Task item >> Copy out each record below, exactly as given.
:: Extracted records ::
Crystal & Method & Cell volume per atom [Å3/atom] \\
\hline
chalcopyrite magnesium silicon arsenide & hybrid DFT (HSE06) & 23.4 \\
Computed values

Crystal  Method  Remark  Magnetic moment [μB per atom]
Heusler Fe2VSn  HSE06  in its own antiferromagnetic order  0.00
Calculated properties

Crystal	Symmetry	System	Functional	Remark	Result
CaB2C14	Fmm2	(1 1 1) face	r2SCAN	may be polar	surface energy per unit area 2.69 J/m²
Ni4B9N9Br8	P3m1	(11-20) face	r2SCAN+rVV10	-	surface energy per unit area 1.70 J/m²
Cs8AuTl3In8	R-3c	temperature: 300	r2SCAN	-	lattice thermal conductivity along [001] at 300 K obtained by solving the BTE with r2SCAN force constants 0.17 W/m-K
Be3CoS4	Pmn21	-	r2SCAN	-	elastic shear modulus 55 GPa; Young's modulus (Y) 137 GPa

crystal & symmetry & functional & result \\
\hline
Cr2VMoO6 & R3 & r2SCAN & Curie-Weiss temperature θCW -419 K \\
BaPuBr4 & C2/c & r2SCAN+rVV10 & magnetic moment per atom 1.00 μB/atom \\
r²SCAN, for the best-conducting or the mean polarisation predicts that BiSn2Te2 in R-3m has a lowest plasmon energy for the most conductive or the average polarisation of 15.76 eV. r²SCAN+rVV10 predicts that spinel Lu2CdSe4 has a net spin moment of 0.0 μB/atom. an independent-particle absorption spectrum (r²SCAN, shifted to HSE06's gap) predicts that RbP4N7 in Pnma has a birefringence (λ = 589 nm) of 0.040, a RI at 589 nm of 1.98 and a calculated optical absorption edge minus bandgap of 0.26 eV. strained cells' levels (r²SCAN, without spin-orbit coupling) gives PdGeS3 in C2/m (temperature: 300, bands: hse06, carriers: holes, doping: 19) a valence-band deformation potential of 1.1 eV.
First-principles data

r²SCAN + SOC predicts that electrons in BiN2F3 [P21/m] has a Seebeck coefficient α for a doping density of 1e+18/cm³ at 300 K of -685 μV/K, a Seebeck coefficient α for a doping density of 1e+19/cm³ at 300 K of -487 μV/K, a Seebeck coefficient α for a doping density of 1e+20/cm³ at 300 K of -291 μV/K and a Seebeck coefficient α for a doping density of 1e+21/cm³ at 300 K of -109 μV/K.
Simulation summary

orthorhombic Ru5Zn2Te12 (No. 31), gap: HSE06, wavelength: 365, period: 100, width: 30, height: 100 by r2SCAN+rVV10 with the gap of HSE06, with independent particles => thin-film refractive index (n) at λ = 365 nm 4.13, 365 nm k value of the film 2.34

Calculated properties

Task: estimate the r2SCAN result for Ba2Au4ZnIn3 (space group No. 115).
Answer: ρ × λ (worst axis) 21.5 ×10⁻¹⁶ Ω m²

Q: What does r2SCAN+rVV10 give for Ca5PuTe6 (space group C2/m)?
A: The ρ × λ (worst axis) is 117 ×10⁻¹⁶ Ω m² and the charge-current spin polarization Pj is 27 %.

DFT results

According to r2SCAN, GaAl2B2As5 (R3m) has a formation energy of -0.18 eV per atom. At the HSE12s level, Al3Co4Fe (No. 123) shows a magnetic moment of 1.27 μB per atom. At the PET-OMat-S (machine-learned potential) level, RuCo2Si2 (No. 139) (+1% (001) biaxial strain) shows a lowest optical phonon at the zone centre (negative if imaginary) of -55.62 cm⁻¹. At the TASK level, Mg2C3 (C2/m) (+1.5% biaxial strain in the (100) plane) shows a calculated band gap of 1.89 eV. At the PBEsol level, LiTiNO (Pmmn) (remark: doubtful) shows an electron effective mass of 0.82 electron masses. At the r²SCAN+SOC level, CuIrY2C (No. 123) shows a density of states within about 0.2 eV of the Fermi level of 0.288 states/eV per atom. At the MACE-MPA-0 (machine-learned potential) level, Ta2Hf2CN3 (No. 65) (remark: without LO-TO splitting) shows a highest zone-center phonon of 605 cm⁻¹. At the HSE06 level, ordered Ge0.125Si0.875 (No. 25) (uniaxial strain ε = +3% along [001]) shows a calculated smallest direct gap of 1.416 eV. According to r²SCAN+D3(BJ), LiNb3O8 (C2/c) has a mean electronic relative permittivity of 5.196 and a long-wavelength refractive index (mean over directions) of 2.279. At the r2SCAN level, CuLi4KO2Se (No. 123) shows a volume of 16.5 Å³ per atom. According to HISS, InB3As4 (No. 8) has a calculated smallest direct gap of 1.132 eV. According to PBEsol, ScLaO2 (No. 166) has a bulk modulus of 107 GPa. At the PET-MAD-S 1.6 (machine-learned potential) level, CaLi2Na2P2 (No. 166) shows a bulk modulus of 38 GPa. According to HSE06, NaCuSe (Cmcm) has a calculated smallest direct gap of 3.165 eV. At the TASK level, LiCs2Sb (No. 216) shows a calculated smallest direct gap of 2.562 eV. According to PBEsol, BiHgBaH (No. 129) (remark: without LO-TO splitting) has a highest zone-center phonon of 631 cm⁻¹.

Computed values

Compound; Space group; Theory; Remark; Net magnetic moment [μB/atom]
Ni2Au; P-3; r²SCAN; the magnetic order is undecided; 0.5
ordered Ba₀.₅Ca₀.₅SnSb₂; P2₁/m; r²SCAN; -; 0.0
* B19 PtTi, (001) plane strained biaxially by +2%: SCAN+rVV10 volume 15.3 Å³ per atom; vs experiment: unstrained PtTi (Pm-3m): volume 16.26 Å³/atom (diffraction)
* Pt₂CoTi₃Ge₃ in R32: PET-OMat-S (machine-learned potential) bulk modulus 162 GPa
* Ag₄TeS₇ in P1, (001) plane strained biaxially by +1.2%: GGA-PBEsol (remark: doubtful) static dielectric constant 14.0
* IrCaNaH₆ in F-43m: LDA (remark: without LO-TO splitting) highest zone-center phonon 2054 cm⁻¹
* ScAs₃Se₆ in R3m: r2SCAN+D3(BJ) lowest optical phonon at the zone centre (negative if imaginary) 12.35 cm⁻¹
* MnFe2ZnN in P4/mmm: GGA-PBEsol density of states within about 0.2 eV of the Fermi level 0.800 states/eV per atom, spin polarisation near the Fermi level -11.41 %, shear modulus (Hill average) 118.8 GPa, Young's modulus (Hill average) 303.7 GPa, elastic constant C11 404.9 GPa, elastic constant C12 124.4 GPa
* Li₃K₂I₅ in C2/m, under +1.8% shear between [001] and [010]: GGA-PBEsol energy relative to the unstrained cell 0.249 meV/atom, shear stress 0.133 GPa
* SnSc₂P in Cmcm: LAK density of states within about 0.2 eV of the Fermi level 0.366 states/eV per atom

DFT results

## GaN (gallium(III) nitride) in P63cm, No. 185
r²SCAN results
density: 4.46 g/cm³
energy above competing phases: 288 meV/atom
:::
Expected output >>
Crystal & Method & Cell volume per atom [Å3/atom] \\
\hline
chalcopyrite magnesium silicon arsenide & hybrid DFT (HSE06) & 23.4 \\
Computed values

Crystal  Method  Remark  Magnetic moment [μB per atom]
Heusler Fe2VSn  HSE06  in its own antiferromagnetic order  0.00
Calculated properties

Crystal	Symmetry	System	Functional	Remark	Result
CaB2C14	Fmm2	(1 1 1) face	r2SCAN	may be polar	surface energy per unit area 2.69 J/m²
Ni4B9N9Br8	P3m1	(11-20) face	r2SCAN+rVV10	-	surface energy per unit area 1.70 J/m²
Cs8AuTl3In8	R-3c	temperature: 300	r2SCAN	-	lattice thermal conductivity along [001] at 300 K obtained by solving the BTE with r2SCAN force constants 0.17 W/m-K
Be3CoS4	Pmn21	-	r2SCAN	-	elastic shear modulus 55 GPa; Young's modulus (Y) 137 GPa

crystal & symmetry & functional & result \\
\hline
Cr2VMoO6 & R3 & r2SCAN & Curie-Weiss temperature θCW -419 K \\
BaPuBr4 & C2/c & r2SCAN+rVV10 & magnetic moment per atom 1.00 μB/atom \\
r²SCAN, for the best-conducting or the mean polarisation predicts that BiSn2Te2 in R-3m has a lowest plasmon energy for the most conductive or the average polarisation of 15.76 eV. r²SCAN+rVV10 predicts that spinel Lu2CdSe4 has a net spin moment of 0.0 μB/atom. an independent-particle absorption spectrum (r²SCAN, shifted to HSE06's gap) predicts that RbP4N7 in Pnma has a birefringence (λ = 589 nm) of 0.040, a RI at 589 nm of 1.98 and a calculated optical absorption edge minus bandgap of 0.26 eV. strained cells' levels (r²SCAN, without spin-orbit coupling) gives PdGeS3 in C2/m (temperature: 300, bands: hse06, carriers: holes, doping: 19) a valence-band deformation potential of 1.1 eV.
First-principles data

r²SCAN + SOC predicts that electrons in BiN2F3 [P21/m] has a Seebeck coefficient α for a doping density of 1e+18/cm³ at 300 K of -685 μV/K, a Seebeck coefficient α for a doping density of 1e+19/cm³ at 300 K of -487 μV/K, a Seebeck coefficient α for a doping density of 1e+20/cm³ at 300 K of -291 μV/K and a Seebeck coefficient α for a doping density of 1e+21/cm³ at 300 K of -109 μV/K.
Simulation summary

orthorhombic Ru5Zn2Te12 (No. 31), gap: HSE06, wavelength: 365, period: 100, width: 30, height: 100 by r2SCAN+rVV10 with the gap of HSE06, with independent particles => thin-film refractive index (n) at λ = 365 nm 4.13, 365 nm k value of the film 2.34

Calculated properties

Task: estimate the r2SCAN result for Ba2Au4ZnIn3 (space group No. 115).
Answer: ρ × λ (worst axis) 21.5 ×10⁻¹⁶ Ω m²

Q: What does r2SCAN+rVV10 give for Ca5PuTe6 (space group C2/m)?
A: The ρ × λ (worst axis) is 117 ×10⁻¹⁶ Ω m² and the charge-current spin polarization Pj is 27 %.

DFT results

According to r2SCAN, GaAl2B2As5 (R3m) has a formation energy of -0.18 eV per atom. At the HSE12s level, Al3Co4Fe (No. 123) shows a magnetic moment of 1.27 μB per atom. At the PET-OMat-S (machine-learned potential) level, RuCo2Si2 (No. 139) (+1% (001) biaxial strain) shows a lowest optical phonon at the zone centre (negative if imaginary) of -55.62 cm⁻¹. At the TASK level, Mg2C3 (C2/m) (+1.5% biaxial strain in the (100) plane) shows a calculated band gap of 1.89 eV. At the PBEsol level, LiTiNO (Pmmn) (remark: doubtful) shows an electron effective mass of 0.82 electron masses. At the r²SCAN+SOC level, CuIrY2C (No. 123) shows a density of states within about 0.2 eV of the Fermi level of 0.288 states/eV per atom. At the MACE-MPA-0 (machine-learned potential) level, Ta2Hf2CN3 (No. 65) (remark: without LO-TO splitting) shows a highest zone-center phonon of 605 cm⁻¹. At the HSE06 level, ordered Ge0.125Si0.875 (No. 25) (uniaxial strain ε = +3% along [001]) shows a calculated smallest direct gap of 1.416 eV. According to r²SCAN+D3(BJ), LiNb3O8 (C2/c) has a mean electronic relative permittivity of 5.196 and a long-wavelength refractive index (mean over directions) of 2.279. At the r2SCAN level, CuLi4KO2Se (No. 123) shows a volume of 16.5 Å³ per atom. According to HISS, InB3As4 (No. 8) has a calculated smallest direct gap of 1.132 eV. According to PBEsol, ScLaO2 (No. 166) has a bulk modulus of 107 GPa. At the PET-MAD-S 1.6 (machine-learned potential) level, CaLi2Na2P2 (No. 166) shows a bulk modulus of 38 GPa. According to HSE06, NaCuSe (Cmcm) has a calculated smallest direct gap of 3.165 eV. At the TASK level, LiCs2Sb (No. 216) shows a calculated smallest direct gap of 2.562 eV. According to PBEsol, BiHgBaH (No. 129) (remark: without LO-TO splitting) has a highest zone-center phonon of 631 cm⁻¹.

Computed values

Compound; Space group; Theory; Remark; Net magnetic moment [μB/atom]
Ni2Au; P-3; r²SCAN; the magnetic order is undecided; 0.5
ordered Ba₀.₅Ca₀.₅SnSb₂; P2₁/m; r²SCAN; -; 0.0
* B19 PtTi, (001) plane strained biaxially by +2%: SCAN+rVV10 volume 15.3 Å³ per atom; vs experiment: unstrained PtTi (Pm-3m): volume 16.26 Å³/atom (diffraction)
* Pt₂CoTi₃Ge₃ in R32: PET-OMat-S (machine-learned potential) bulk modulus 162 GPa
* Ag₄TeS₇ in P1, (001) plane strained biaxially by +1.2%: GGA-PBEsol (remark: doubtful) static dielectric constant 14.0
* IrCaNaH₆ in F-43m: LDA (remark: without LO-TO splitting) highest zone-center phonon 2054 cm⁻¹
* ScAs₃Se₆ in R3m: r2SCAN+D3(BJ) lowest optical phonon at the zone centre (negative if imaginary) 12.35 cm⁻¹
* MnFe2ZnN in P4/mmm: GGA-PBEsol density of states within about 0.2 eV of the Fermi level 0.800 states/eV per atom, spin polarisation near the Fermi level -11.41 %, shear modulus (Hill average) 118.8 GPa, Young's modulus (Hill average) 303.7 GPa, elastic constant C11 404.9 GPa, elastic constant C12 124.4 GPa
* Li₃K₂I₅ in C2/m, under +1.8% shear between [001] and [010]: GGA-PBEsol energy relative to the unstrained cell 0.249 meV/atom, shear stress 0.133 GPa
* SnSc₂P in Cmcm: LAK density of states within about 0.2 eV of the Fermi level 0.366 states/eV per atom

DFT results

## GaN (gallium(III) nitride) in P63cm, No. 185
r²SCAN results
density: 4.46 g/cm³
energy above competing phases: 288 meV/atom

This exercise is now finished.